Is a contributor the wide spread "Entitlement Mentality"?
"I have done my share and now it is time for me."
I think that over the years I have seen the "Stigma" of divorce drop to nearly zero. When I was a child, if I heard of anyone getting a divorce it was a really big scandal.
Many of the gray divorced couples have had successful careers and made a good income. They felt more financially stable.
But, we find that Gray Divorcees are really less financially secure. They do not have the benefits from their former spouse to make life more comfortable.
Many of them had just completed putting their children through college and that put a big dent in their retirement funds.
Many go through with the divorce out of emotions and often don't consider they will each have some kind of residence to maintain.
Frequently, couples going through divorce are so angry at each other that they will not sit down and work out a just settlement for each of them. Can each afford to purchase a separate home? Will they have enough to maintain it? Will they have to deal with reality and Rent?

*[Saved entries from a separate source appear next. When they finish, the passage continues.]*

Computed values

NbP (F-43m); r2SCAN (remark: doubtful: it includes the strain energy of another functional's geometry); total energy with respect to the I41md structure: 939.7 meV per atom
NbAs (P63/mmc); PW91 (remark: doubtful: it includes the strain energy of another functional's geometry); total energy with respect to the I41md structure: 56.62 meV per atom
TaAs (P63mc); SCAN (remark: doubtful: it includes the strain energy of another functional's geometry); total energy with respect to the I41md structure: 783.0 meV per atom
zinc-blende NbN; PET-MAD-S 1.6 (machine-learned potential); total energy with respect to the I41md structure: 448.7 meV per atom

Crystal & Symmetry & System & Theory & Remark & Formation energy [eV] \\
\hline
ordered Ba0.5Ca0.5SnO3 & Pmn21, #31 & neutral vacancy on the O sublattice (V_O) (site 1 of 4), supercell size: 40 atoms, reference: pure elements & MACE-MPA-0+D3(BJ) (machine-learned potential) & - & 4.04 \\
Al5AsSb4 & I-4 & neutral Al vacancy (next to 4 Sb), 40-atom cell, from the pure elements & LDA & doubtful: it includes the strain energy of another functional's geometry & 2.82 \\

Computed values

According to GGA-PBEsol, Cl at the Ir Σ3 (112)[1-10] symmetric tilt GB (fcc) (A = 0.72 nm² per solute) (remark: the same calculation in r2SCAN missed its lab check) has a minimum segregation energy over all sites, relative to a substitutional site in bulk Ir (negative if bound) of -1.61 eV.
According to r²SCAN, interfacial Ni in the Ir(111)/Ti-TiN(111) coincidence interface (Ti-terminated TiN) (solute occupying the most compressed Ir site, one per 1.02 nm², surface cells matched 16:13, rotated by 13.9°, TiN strained 0.8% and 0.8%) (remark: not checked against measurements; an idealized interface, with no sites tried inside the TiN) has a segregation energy ΔE_seg from a bulk Ir substitutional site (negative if bound) of -0.25 eV.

Na3NiSc2O6 (C2/m) by r²SCAN+U shifted to the HSE06 gap => refractive index at 589 nm (at 30° from c) 1.97, refractive index at 589 nm (at 6° from b) 2.18, refractive index at 589 nm (at 13° from a) 2.36
perovskite TmVO3 by r²SCAN+U shifted to the HSE06 gap => refractive index at 589 nm (along a) 2.22, refractive index at 589 nm (along b) 2.16, refractive index at 589 nm (along c) 2.14
TmInSnCl6 (P312) by r²SCAN+rVV10 shifted to the HSE06 gap => refractive index at 589 nm (across c) 2.04, refractive index at 589 nm (along c) 1.98
NbSeS (P63mc) by r²SCAN+rVV10 shifted to the HSE06 gap => refractive index at 589 nm (across c) 3.05, refractive index at 589 nm (along c) 2.47
KCdAsBr6 (P312) by r²SCAN+rVV10 shifted to the HSE06 gap => refractive index at 589 nm (across c) 2.21, refractive index at 589 nm (along c) 2.17
K2MgCoF6 (P4/mmm) by r²SCAN+U shifted to the HSE06 gap => refractive index at 589 nm (across c) 1.47, refractive index at 589 nm (along c) 1.46
C8H12N2O3 (P-1) by r²SCAN+rVV10 shifted to the HSE06 gap => refractive index at 589 nm (at 15° from a) 1.51, refractive index at 589 nm (at 45° from c) 1.92, refractive index at 589 nm (at 42° from b) 1.94
LiSrGdSe3 (C2/m) by r²SCAN+rVV10 shifted to the HSE06 gap => refractive index at 589 nm (along c) 2.53, refractive index at 589 nm (perpendicular to the bc plane) 2.60, refractive index at 589 nm (along b) 2.61
Sr2Cu3O5 (Immm) by r²SCAN shifted to the HSE06 gap => refractive index at 589 nm (along a) 2.11, refractive index at 589 nm (along b) 3.26, refractive index at 589 nm (along c) 2.77
RbLi2(NH2)3 (Cmcm) by r²SCAN+rVV10 shifted to the HSE06 gap => refractive index at 589 nm (along a) 1.62, refractive index at 589 nm (along b) 1.62, refractive index at 589 nm (along c) 1.71
SrAtF (P4/nmm) by r²SCAN shifted to the HSE06 gap+SOC => refractive index at 589 nm (across c) 2.13, refractive index at 589 nm (along c) 2.02
C22H14Br2F4N6O2Zn (C2) by r²SCAN+rVV10 shifted to the HSE06 gap => refractive index at 589 nm (at 11° from c) 1.76, refractive index at 589 nm (along b) 1.87, refractive index at 589 nm (at 20° from a) 2.02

Computed values

Ti3C2N (I4/mmm) by r2SCAN => ρ × λ parallel to the c axis 11.75 10⁻¹⁶ Ω m²
Ru2Rh (R32) by r2SCAN => ρ × λ parallel to the c axis 5.958 10⁻¹⁶ Ω m²
RuBaAs2 (R-3m) by r2SCAN => ρ × λ parallel to the c axis 66.81 10⁻¹⁶ Ω m²
ScO (P63/mmc) by r2SCAN => ρ × λ parallel to the c axis 6.241 10⁻¹⁶ Ω m²
PtTiSi (P63mc), constrained to the TiCoSi lattice by PBEsol => ρ × λ parallel to the c axis 17.78 10⁻¹⁶ Ω m²
AgZrNb (I4mm) by PBEsol => ρ × λ parallel to the c axis 12.94 10⁻¹⁶ Ω m²
Nb2Ru (I4/mmm) by r2SCAN (remark: doubtful) => ρ × λ parallel to the c axis 10.64 10⁻¹⁶ Ω m²
CoTa2 (I4/mcm) by r2SCAN => ρ × λ parallel to the c axis 12.70 10⁻¹⁶ Ω m²
Pd2LaCaAs2 (P-3m1) by PBEsol => ρ × λ parallel to the c axis 492.7 10⁻¹⁶ Ω m², ν (Hill average) 0.318, polycrystalline longitudinal sound velocity 4.351 km/s, speed of sound (shear waves, polycrystal) 2.249 km/s, θD from the mean sound velocity 270.9 K
Sc2AuIn (P4/mmm) by r2SCAN => ρ × λ parallel to the c axis 11.05 10⁻¹⁶ Ω m²
Sn2GaAuBa (I4mm) by r2SCAN => ρ × λ parallel to the c axis 32.82 10⁻¹⁶ Ω m²
Ta2Mo3Ni (R-3m), on the lattice of Ta2V3Ni by PBEsol => ρ × λ parallel to the c axis 9.490 10⁻¹⁶ Ω m²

Compound	Space group	Method	ρ$_{calc}$ [g cm⁻³]	Mean nearest-neighbour (NN) spacing [angstrom]	Lattice constant a [angstrom]	Lattice parameter b [angstrom]	Lattice parameter c [angstrom]	Mean interatomic distance between lanthanum and its 6 nearest neighbouring atoms [angstrom]
LaY$_{2}$S$_{3}$	Immm	PBE	5.072	2.776	3.969	5.667	12.02	2.888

Simulation summary

## chalcopyrite BeSnAs<sub>2</sub> (space group #122)
ensemble Monte Carlo (on r²SCAN's valleys corrected by HSE06) results
remark: with couplings borrowed from higher states
drop in electron drift velocity from its peak to its value at twice the peak field at 600 K: 2 %
electron peak velocity v<sub>peak</sub> at 600 K: 0.467 10⁷ cm/s
field required for 90% of maximum electron velocity at 600 K: 47 kV/cm
electron mobility parallel to the electric field at 600 K (Monte Carlo): 150 cm² V⁻¹ s⁻¹
ensemble-averaged electron energy at a field of 100 kV/cm and a lattice temperature of 600 K: 0.224 eV
mean electron velocity over the first 50 nm of travel (E = 100 kV/cm, T = 600 K): 0.55 10⁷ cm/s

## barium zinc oxysulfide (space group #63)
r²SCAN results
density ρ: 5.33 g/cc
energy relative to competing phases: -22 meV atom⁻¹
atomisation energy per atom: 4.38 eV atom⁻¹

## CrSi2-type tantalum digermanide, (11-21) face
GGA-PBEsol results
surface formation energy: 1.64 J/m2

## Zr7N8 (space group C2/m)
r²SCAN+rVV10 results
width of the transparency window above the lowest plasmon: 0.00 eV
width of the photon-energy range with indefinite permittivity: 0.00 eV
chroma C*: 46
lightness L*: 67
redness (a*): 20
b* value: 41

## rubidium calcium carbonate fluoride (space group #189)
r²SCAN results
density ρ: 3.16 g/cc
energy relative to competing phases: -15 meV atom⁻¹
atomisation energy per atom: 5.46 eV atom⁻¹

## TiW<sub>3</sub>P<sub>4</sub> (space group #6), (011) face
r²SCAN results
surface formation energy: 1.69 J/m2

## Ac<sub>3</sub>PbC (space group #221)
r²SCAN+rVV10 results
K<sub>0</sub>: 55 GPa

## Sr<sub>3</sub>CuNb<sub>2</sub>O<sub>9</sub> (space group #12)
r²SCAN results
K<sub>0</sub>: 145 GPa

## rubidium pentasulfide (space group #19)
r²SCAN+rVV10 results
shear modulus μ: 8 GPa
E-modulus: 21 GPa

## BaRhSn (space group #14)
r²SCAN results
shear modulus μ: 15 GPa
E-modulus: 39 GPa

## K<sub>2</sub>NaAs (space group #194), gap: G0W0, wavelength: 589, thickness: 500
an independent-particle absorption spectrum with spin-orbit coupling (r²SCAN, with G0W0's shift) results
theoretical absorption onset relative to the band gap with spin–orbit coupling: 0.23 eV
SOC-included refractive index at a wavelength of 589 nm: 2.79
SOC-included refractive-index anisotropy Δn at 589 nm: 0.100

## Sc<sub>5</sub>In<sub>2</sub>Bi<sub>2</sub> (space group #64)
r²SCAN+rVV10 results
formation enthalpy: -0.68 eV atom⁻¹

Simulation summary

With r2SCAN, we obtain for a (100) slab of tetragonal InNa4Br5 (I4/m) (d_slab = 14.4 Å) an E_vac − E_CBM of 1.77 eV. With r2SCAN, we obtain for Al_In in hexagonal In3Sc10Te3 (P-62m) (1 in every 6 substituted) an electronic DOS in a window of about ±0.4 eV centered on the Fermi energy of 0.778 states/eV per atom. With r²SCAN+SOC, we obtain for a (0001) slab of rhombohedral Pd3IrAs8 (R-3) (d_slab = 3.5 Å) (remark: doubtful: it includes the strain energy of another functional's geometry) a γ_surf of 0.85 J/m^2. With r2SCAN, we obtain for IrNi2Pd3 (Amm2) a D_calc of 12.74 g cm⁻³, an average distance from each atom to its closest neighbor of 2.564 Å, a unit-cell edge length a of 4.413 Å, a lattice parameter b of 2.710 Å, a c of 13.71 Å and a mean Ni–neighbor distance (12 nearest neighbors) of 2.651 Å. Calculations on cubic La4O (Pm-3m) with r2SCAN yield an electronic DOS in a window of about ±0.4 eV centered on the Fermi energy of 1.089 states/eV per atom. With r2SCAN, we obtain for a (010) slab of orthorhombic Al5Co6Ta (Cmmm) (d_slab = 18.3 Å) an electronic DOS in a window of about ±0.2 eV centered on the Fermi energy of 0.414 states/eV per atom, a spin polarisation near the Fermi level of 40.65 % and a max. atomic spin moment ms of 1.164 μ_B. With PBEsol, we obtain for V_Ga[0] in tetragonal GaCo2Y2 (P4/mbm) (30-atom host supercell, chemical potentials taken from the elemental phases) (remark: doubtful: it relaxed to a cell whose proportions differ from the given one's by over 8%) a formation enthalpy of 2.47 eV. With PBEsol, we obtain for orthorhombic CuNpCsS3 (Cmcm) an electronic DOS in a window of about ±0.4 eV centered on the Fermi energy of 0.991 states/eV per atom, a spin polarisation near the Fermi level of 99.99 % and a max. atomic spin moment ms of 2.917 μ_B.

There are situations,all too often, where one, usually the man will be so angry they stop paying bills and mortgage and the joint property gets foreclosed on. Now they have wrecked their credit and have seriously impaired their ability to get a suitable home for each.
If a divorce is looming it is in the best interest of both parties to get with professionals who can guide them through the process in a sane and equitable manner.
I am a Seniors Real Estate Specialist and trained in Real Estate Divorce. I have built a great team of resources to help divorcing couples avoid the catastrophic results of a hotly contested divorce.
Aging brings it's own challenges and changes. Gray Divorce is a major challenge that can upset the whole apple cart.